• Task:
According to the article on investing and developing in the United States, which organization did Commercial Observer partner with to co-organize the U.S. panel?

• Text segment:
• • • • • • •
Investing & Developing in the United States: what, where and how?
This year Commercial Observer partnered with MIPIM to co-organize the program’s U.S panel on Wednesday March 13th entitled “Investing & Developing in the United States: what, where and how?” Here’s what a selection of the speakers had to say:
Kenneth Fisher, Partner, Fisher Brothers
It’s a great time to invest and develop in the United States. Overall, the economy remains strong and there continues to be job growth, which are major contributing factors in making the U.S. prime for development.
The reforms to the Foreign Investment in Real Property Tax Act (FIRPTA) have been favorable. While I do think further reform is needed to spur investment in crucial infrastructure improvements, the changes to FIRPTA have no doubt contributed to economic growth and made developing in the United States a more efficient and worthwhile endeavor.
New York and the other gateway cities are attractive markets that draw a diverse investment pool across all asset classes. There is also increasing momentum in the secondary and tertiary markets, with new opportunities for development and investment in business-friendly markets like Nashville, Austin and cities in the Midwest. In addition, the advent of Opportunity Zones has created a good alternative to traditional central business district development.
• • • • • • •
• Entries shown:
Simulation summary

According to DFT (PBEsol), ilmenite-type ZnGeO3 (space group R-3, #148) (remark: doubtful: two programs disagree under PBEsol) has a birefringence (ne − no) of -0.047. At the DFT (PBEsol) level, SnSi4C5 (space group P3m1) shows a birefringence (ne − no) of 0.086. According to DFT (PBEsol), Al2B4N5As (space group R3, #146) (remark: doubtful: two programs disagree under PBEsol) has a birefringence (ne − no) of 0.043. According to DFT (PBEsol), SnGe2O6 (space group P-31m, #162) (remark: doubtful: two programs disagree under PBEsol) has a birefringence (ne − no) of -0.045. At the DFT (PBEsol) level, potassium lithium magnesium telluride (KLiMgTe2) (space group I-4m2, #119) shows a birefringence (ne − no) of -0.042. According to r²SCAN+D3(BJ)-ATM, CaBiO3 (space group R3) (at 10 GPa) (remark: doubtful) has a birefringence (ne − no) of -0.017. According to DFT (r2SCAN), HfGeO4 (space group I41/amd, #141) (remark: doubtful: two programs disagree under PBEsol) has a birefringence (ne − no) of 0.104. At the DFT (PBEsol) level, sodium bismuth sulfide (Na3BiS4) (space group I-43m, #217) shows a birefringence (ne − no) of 0.000. At the DFT (r2SCAN) level, calcium zinc tungsten oxide (Ca2ZnWO6) (space group I4/m, #87) (remark: doubtful) shows a birefringence (ne − no) of 0.015. At the DFT (LDA) level, palladium thallium chloride (PdTl2Cl6) (space group Fm-3m, #225) shows a birefringence (ne − no) of 0.000. According to DFT (PBEsol), Zn6GeO8 (space group Fm-3m, #225) has a birefringence (ne − no) of 0.000. At the DFT (PBEsol) level, Zn2PBr (space group I-42d, #122) (remark: doubtful: two programs disagree under PBEsol) shows a birefringence (ne − no) of 0.046. According to DFT (PBEsol), gallium oxide (Ga2O3) (space group R-3, #148) (external pressure of 9 GPa) (remark: doubtful: two programs disagree under PBEsol) has a birefringence (ne − no) of -0.096. According to EV93, potassium vanadium chloride (KVCl6) (space group F-43m, #216) has a birefringence (ne − no) of 0.000. At the DFT (PBEsol) level, magnesium scandium aluminum oxide (Mg2Sc3AlO8) (space group R-3m, #166) shows a birefringence (ne − no) of -0.064. According to DFT (r2SCAN), TlPF6 (space group R-3m, #166) (+1.6% (0001) biaxial strain, out-of-plane dimension fixed) (remark: doubtful: two programs disagree under PBEsol) has a birefringence (ne − no) of 0.034. At the DFT (PBEsol) level, scandium gold oxide (ScAuO2) (space group P63/mmc, #194) (remark: doubtful: two programs disagree under PBEsol) shows a birefringence (ne − no) of -0.320. According to DFT (r2SCAN), Fr2AsCl5 (space group I4mm, #107) (+1.5% (001) biaxial strain, out-of-plane dimension fixed) (remark: doubtful: two programs disagree under PBEsol) has a birefringence (ne − no) of -0.121. According to DFT (PBEsol), potassium sodium arsenide (K2NaAs) (space group F-43m, #216) has a birefringence (ne − no) of 0.000. According to DFT (PBEsol), Ca8N4Se (space group F-43m, #216) has a birefringence (ne − no) of 0.000. According to DFT (r2SCAN), magnesium cadmium sulfide (MgCd2S3) (space group P-3m1, #164) ((0001) in-plane biaxial strain of +1.5%) (remark: doubtful: two programs disagree under PBEsol) has a birefringence (ne − no) of -0.025. At the r²SCAN+D4 level, CaCdSi2N4 (space group I-4, #82) (in the CaZnSi2N4 lattice) (remark: doubtful) shows a birefringence (ne − no) of -0.045. At the EV93 level, the Ba-Sr-Au-Bi compound BaSrAuBi (space group F-43m, #216) shows a birefringence (ne − no) of 0.000. According to DFT (PBEsol), indium aluminum oxide (InAl3O6) (space group R-3, #148) has a birefringence (ne − no) of -0.111. At the DFT (PBEsol) level, PbS2 (space group Pa-3) shows a birefringence (ne − no) of 0.000. According to DFT (PBEsol), rubidium silver rhodium fluoride (Rb2AgRhF6) (space group Fm-3m, #225) (in the Cs2AgRhF6 lattice) has a birefringence (ne − no) of 0.000. Measurements on ZnO (hexagonal, P63mc) find a size of the birefringence of 0.016 (at 589 nm). According to DFT (PBEsol), zinc-blende ZnO has a birefringence (ne − no) of 0.000. At the DFT (r2SCAN) level, cesium rubidium vanadium nitride (CsRbV2N4) (space group F-43m, #216) shows a birefringence (ne − no) of 0.000. At the DFT (r2SCAN) level, cesium actinium oxide (CsAcO2) (space group P63/mmc, #194) (remark: doubtful: two programs disagree under PBEsol) shows a birefringence (ne − no) of -0.064. At the DFT (PBEsol) level, CsSbCl6 (space group R-3, #148) ((0001) in-plane biaxial strain of +1.2%) (remark: doubtful: two programs disagree under PBEsol) shows a birefringence (ne − no) of 0.045. At the DFT (PBEsol) level, cesium silver fluoride (CsAgF6) (space group R-3m, #166) (external pressure of 1.5 GPa) (remark: doubtful: two programs disagree under PBEsol) shows a birefringence (ne − no) of -0.055. At the DFT (PBEsol) level, Be2Zn3S3Se2 (space group R3m, #160) shows a birefringence (ne − no) of 0.033.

Simulation summary

When Hf2TiC3 (space group P-3m1, #164) is calculated with r2SCAN, the volume per atom is 11.7 Å3/atom. As measured, Pt2Si (I4/mmm) at ambient pressure has a volume of 15.49 Å³/atom (diffraction). We ran PBE on Pt2Si (space group I4/mmm, #139) (under an applied pressure of 3 GPa) and found that its volume per atom is 15.7 Å3/atom. We ran PET-MAD-S 1.6 (machine-learned potential) on Al2BAs3 (space group P3m1) (+2.4% shear strain between [1-100] and [0001]) and found that its isotropic average of the lattice thermal conductivity tensor at room temperature is 45.45 W/m-K, its in-plane (⊥ c) lattice thermal conductivity at room temperature is 46.69 W/m-K, its c-axis phonon thermal conductivity κph at room temperature is 42.99 W/m-K and its average lattice thermal conductivity of the isotopically pure crystal at room temperature is 45.70 W/m-K. We ran PBEsol on CaCuO2 (space group P4/mmm, #123) (under an applied pressure of 5 GPa) and found that its D(E) averaged from about 0.2 eV below to about 0.2 eV above EF is 0.172 states/eV per atom, its ⟨vF⟩ is 6.777 10⁵ m/s, its polarization-averaged intraband plasma energy is 4.443 eV, its ħω_p,ab is 5.420 eV, its Drude plasma energy ħω_p along the c axis is 0.674 eV and its direction-averaged ρλ is 17.73 10⁻¹⁶ Ω m². In the lab, unstrained SiC (zincblende, F-43m) shows an electron mass of 0.31 m_e. When 3C-SiC (space group F-43m, #216) (+1.8% shear, axes [001] and [110]) is calculated with r2SCAN (remark: doubtful), the effective mass of electrons is 0.29 mₑ. When BaS (Fm-3m) is measured, the smallest direct gap is 3.94 eV (NaCl structure, 2 K, at X). When rock-salt BaS (space group Fm-3m, #225) is calculated with HSE06, the calculated smallest direct gap is 3.269 eV. We ran HSE06@PBE on SiS2 (space group P3_221, #154) and found that its calculated E_gap is 3.34 eV. When Al2PN (space group P-4m2, #115) is calculated with PBE, the VRH shear modulus G is 61.41 GPa, the VRH-averaged elastic modulus E is 157.1 GPa, the single-crystal elastic constant C11 is 193.7 GPa, the single-crystal elastic constant C12 is 71.63 GPa, the single-crystal elastic constant C13 is 94.84 GPa and the single-crystal elastic constant C33 is 157.9 GPa. We ran GFN1-xTB (tight binding) on Cu (-2.25% biaxial strain parallel to (001)) and found that its total energy per atom referenced to zero strain is 2.036 meV per atom and its ⟨σ∥⟩ (tension positive) is -1.366 GPa. When Cd2STe (space group P-4m2) (-0.75% biaxial strain in the (001) plane) is calculated with PBEsol, the out-of-plane strain ε⊥ for the (001) orientation is 1.074 %. When B2NP (space group I-42d) is calculated with vdW-DF-C09 (remark: doubtful: it includes the strain energy of another functional's geometry), the E_form is -0.67 eV atom⁻¹. We ran PET-OMAD-S (machine-learned potential) on Pd2CuIn (space group P-6m2) and found that its lowest optical-branch frequency at the BZ center (negative for an imaginary mode) is 81.52 cm-1. We ran PBEsol on Li7Zn (space group P-6m2, #187) (remark: doubtful) and found that its enthalpy of mixing ΔH_mix with respect to pure P63/mmc lithium and P63/mmc zinc is -22.41 meV per atom. We ran PBEsol on BaGaGeH (space group P3m1, #156) and found that its volume per atom is 20.5 Å3/atom. We ran PBEsol on BeWO4 (space group F-43m, #216) and found that its volume per atom is 20.0 Å3/atom. When α-GeTe (space group R3m) (+1% biaxial strain in the (0001) plane) is calculated with PBE, the total energy per atom referenced to zero strain is 1.361 meV per atom and the ⟨σ∥⟩ (tension positive) is 0.864 GPa. We ran PBEsol on TiWC (space group R3m, #160) and found that its E_form is -0.43 eV atom⁻¹. When C15 LaPt2 is calculated with PET-OMAD-S (machine-learned potential), the VRH shear modulus G is 56.09 GPa, the VRH-averaged elastic modulus E is 149.0 GPa, the single-crystal elastic constant C11 is 202.7 GPa, the single-crystal elastic constant C12 is 115.8 GPa, the single-crystal elastic constant C44 is 66.52 GPa and the VRH Poisson's ratio is 0.328. When Mg (P63/mmc) is measured, the volume is 23.24 Å³/atom (diffraction). We ran PBE on hcp Mg and found that its volume per atom is 22.8 Å3/atom. When MoGeC2 (space group R3m, #160) (keeping the MoSiC2 lattice) is calculated with PBEsol, the D(E) averaged from about 0.2 eV below to about 0.2 eV above EF is 0.337 states/eV per atom, the ⟨vF⟩ is 3.647 10⁵ m/s, the polarization-averaged intraband plasma energy is 3.405 eV, the ħω_p,ab is 3.825 eV, the Drude plasma energy ħω_p along the c axis is 2.350 eV and the direction-averaged ρλ is 18.67 10⁻¹⁶ Ω m². As measured, PtS (P42/mmc) at ambient pressure has a band gap of 1.4 eV (powder, diffuse reflectance). When cooperite (PtS) (under an applied pressure of 12 GPa) is calculated with HSEsol, the calculated E_gap is 1.44 eV. As measured, TaAs2 (C2/m) has a density of 10.34 g/cm³ (NbAs2 type, X-ray density, X-ray diffraction) and a = 9.338, b = 3.385, c = 7.757 Å (monoclinic NbAs2-type, single crystal, 300 K, single-crystal X-ray diffraction, on the paper's own axes). We ran PBEsol on TaAs2 (space group C2/m, #12) and found that its density is 10.35 g/cm^3, its mean NN distance is 2.595 Å, its unit-cell parameter a is 9.345 Å, its lattice parameter b is 3.372 Å, its lattice constant c is 7.753 Å and its conventional-cell β is 119.7 degrees. In the lab, unstrained C (graphite, P63/mmc) shows a band gap of 0.0 eV (0 K). When 2H graphite (C) (+1.2% biaxial strain parallel to (0001)) is calculated with HSE06, the calculated E_gap is 0.00 eV. We ran PBE+D2 on Ga2AlPSb2 (space group I-4m2) (on the lattice of Ga2AlPAs2) and found that its directionally averaged hole effective mass (harmonic mean) is 0.187 mₑ. As measured, unstrained Ti (P63/mmc) has a resistivity of 45.35 μΩ cm (single crystal, in the basal plane, 273 K). As measured, unstrained Ti (hcp, P63/mmc) has an electron–phonon coupling constant of 0.38. As measured, unstrained Ti (hexagonal, P63/mmc) has a resistivity of 48 μΩ cm (single crystal, along c, 298 K). When fcc Ti (+1.6% biaxial strain parallel to (111)) is calculated with r2SCAN, the phonon resistivity ρph perpendicular to c at room temperature is 43.62 μΩ cm, the ρc (phonon-limited, 300 K) is 44.29 μΩ cm, the total EPC strength λ is 1.179 and the mean free path le of conduction electrons at room temperature is 1.609 nm. When Al (space group Fm-3m) (-0.8% biaxial strain in the (111) plane) is calculated with AM05, the product of resistivity and electron mean free path in the ab plane is 5.159 10⁻¹⁶ Ω m², the ρ0 × λ (∥ c) is 4.921 10⁻¹⁶ Ω m², the total energy per atom referenced to zero strain is 0.614 meV per atom and the ⟨σ∥⟩ (tension positive) is -1.217 GPa. When AlBN2 (space group R3m) (+1.5% biaxial strain in the (0001) plane) is calculated with PBEsol, the out-of-plane strain ε⊥ for the (0001) orientation is -0.419 %. We ran PET-OMAD-S (machine-learned potential) on Nb3In (space group Fm-3m, #225) and found that its maximum zone-centre phonon frequency ω_max of the modelled cell is 212.6 cm-1 and its enthalpy of mixing ΔH_mix with respect to pure Im-3m niobium and Im-3m indium is 74.81 meV per atom. We ran optB88-vdW on HgZn2SSe2 (space group I-4m2, #119) and found that its volume per atom is 23.8 Å3/atom. When AgPb (space group P4/mmm, #123) is calculated with PW91, the calculated E_gap is 0.00 eV. When Ti2Ag (I4/mmm) is measured, a = 2.95 Å (MoSi2 type (C11b)). We ran PBEsol on Ti2Ag (space group I4/mmm, #139) and found that its unit-cell parameter a is 2.900 Å, its lattice constant c is 11.85 Å, its density is 6.789 g/cm^3, its mean NN distance is 2.808 Å, its smallest first-neighbour distance of titanium is 2.769 Å and its longest Ti–X distance (X = first-shell neighbor) is 2.900 Å. When SrCd2Si2 (space group I4/mmm) (on the lattice of SrCd2Ge2) is calculated with WC, the D(E) averaged from about 0.2 eV below to about 0.2 eV above EF is 0.423 states/eV per atom.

[MS2] Ge2O (space group P-3m1): N(E) within ~0.2 eV of EF = 0.351 states/eV per atom, Fermi velocity averaged over the Fermi surface = 9.937 10⁵ m/s
[r2SCAN meta-GGA] Cd4SSe3 (space group Pm), +1.6% biaxial strain in the (001) plane: calculated band-gap energy = 1.06 eV
[BEEF-vdW] Ni2AuCd (space group #123), under uniaxial strain of -1% in the [100] direction: volume = 15.1 Å^3/atom
[PET-OMat-S (machine-learned potential)] BaCa2S3 (space group #164): C44 = 38.47 GPa, Poisson's ratio (Voigt–Reuss–Hill average) = 0.240, polycrystalline P-wave velocity = 5.329 km s⁻¹, isotropic aggregate VS = 3.118 km s⁻¹, ΘD (elastic) = 345.0 K
[r2SCAN meta-GGA] Cd2Zn3Se3Te2 (space group #160), (11-20) biaxial strain, ε = +0.5%: volume = 27.6 Å^3/atom
[r2SCAN meta-GGA] α-Sr2VO4 (space group #139), (001) biaxial strain, ε = +1%: lattice strain Δd/d0 of the (001) planes = -0.720 %
[optB86b-vdW] D019 Fe3Ga (space group P63/mmc), +1.6% biaxial strain in the (10-10) plane, other dimensions held: calculated band-gap energy = 0.00 eV
[B3PW91] Ga4AlSb5 (space group #44): calculated direct band gap = 1.113 eV [experiment: Al0.2Ga0.8Sb (alloy, F-43m): band gap = 0.94 eV (300 K, cast ingot, p-type 8.6e17 to 2.8e18 cm-3, optical)]
[DFT (PBEsol)] W2Si3C5 (space group #156) (remark: without LO-TO splitting): ω_max(Γ) = 798 1/cm
[HISS] Sr2CN2F2 (space group #164), under uniaxial strain of +1% in the [1-100] direction: calculated direct band gap = 5.546 eV, E_strain = 0.385 meV/atom, σ_uniaxial (tensile > 0) = 0.741 GPa
[HSE06 hybrid DFT] BaSr3Bi2O (space group #71): calculated band-gap energy = 1.32 eV
[DFT (PBEsol)] Fe4PdPt3 (space group C222): incompressibility = 224 GPa
[r2SCAN meta-GGA] Ca2Pd4SiGeSb2 (space group #38): N(E) within ~0.2 eV of EF = 0.416 states/eV per atom, G_VRH = 24.73 GPa, aggregate Young's modulus Y (VRH) = 68.03 GPa, Poisson's ratio (Voigt–Reuss–Hill average) = 0.375, polycrystalline P-wave velocity = 4.225 km s⁻¹, isotropic aggregate VS = 1.888 km s⁻¹
[MS-PBEl] Cs2SbOF5 (space group #107) (remark: doubtful): direction-averaged hole mass mh (harmonic mean) = 5.212 m_0
[HSE06 hybrid DFT] NaLiCa2AsP (space group #6), 2:2 superlattice: calculated band-gap energy = 2.38 eV
[rVV10] Hf2SnS5Te (space group #1): volume = 25.3 Å^3/atom
[SevenNet-l3i5 (machine-learned potential)] TiNb2Mn3 (space group P4/mmm), -0.5% uniaxial strain along [100]: E_strain = 0.153 meV/atom, σ_uniaxial (tensile > 0) = -0.715 GPa
[HISS] SbTeS2 (space group #1), using the AsTeS2 cell parameters: calculated direct band gap = 1.244 eV
[AFQMC] MgTlF3 fluoroperovskite, at 8 gigapascals: incompressibility = 115 GPa
[GAM] Ag3In (space group P-6m2): volume = 20.6 Å^3/atom [experiment: Ag3In (Pm-3m): volume = 17.79 Å³/atom (diffraction)]
[r2SCAN meta-GGA] CaCu2In (space group #123) (remark: without LO-TO splitting): ω_max(Γ) = 228 1/cm
[DFT (PBEsol)] LiScNiGe (space group #216), using the LiScNiSi cell parameters: largest single-site spin moment (m_max) = 0.000 Bohr magnetons
[DFT (PBEsol)] Cu2HgSnS4 (space group #121) (remark: doubtful): c-axis lattice thermal conductivity at 300 K = 1.972 W/(m·K)
[HSE06 hybrid DFT] Fe2CoNi3 (space group #10) (remark: doubtful: the cell isn't fully relaxed): magnetization M = 1.75 μB/atom
[rev-vdW-DF2] Ca2RhAl3 (space group #166): calculated band-gap energy = 0.00 eV
[r2SCAN meta-GGA] Ga3Al2AsBi4 (space group #44) (remark: without LO-TO splitting): ω_max(Γ) = 316 1/cm
[HSE06 hybrid DFT] NaLa2AgTe4 (space group #10): E_f = -1.37 eV/atom
[r2SCAN meta-GGA] LiZn2GaS4 (space group I-42m), at 5 GPa: total (electronic + ionic) dielectric constant = 7.5
[rev-vdW-DF2] Re5S6Se4 (space group #8): N(E) within ~0.4 eV of EF = 0.392 states/eV per atom
[N12] WTiZrSnS8 (space group #2): E_f = -0.81 eV/atom
[optB88-vdW] Au2ZnSiS4 (space group #31), -3.6% biaxial strain in (001), no Poisson relaxation: calculated direct band gap = 1.263 eV
[GLLB-SC] InGa2N3 (space group #119), under uniaxial strain of -1.5% in the [001] direction: calculated band-gap energy = 1.59 eV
• • • • • • •
• Exercise result:
MIPIM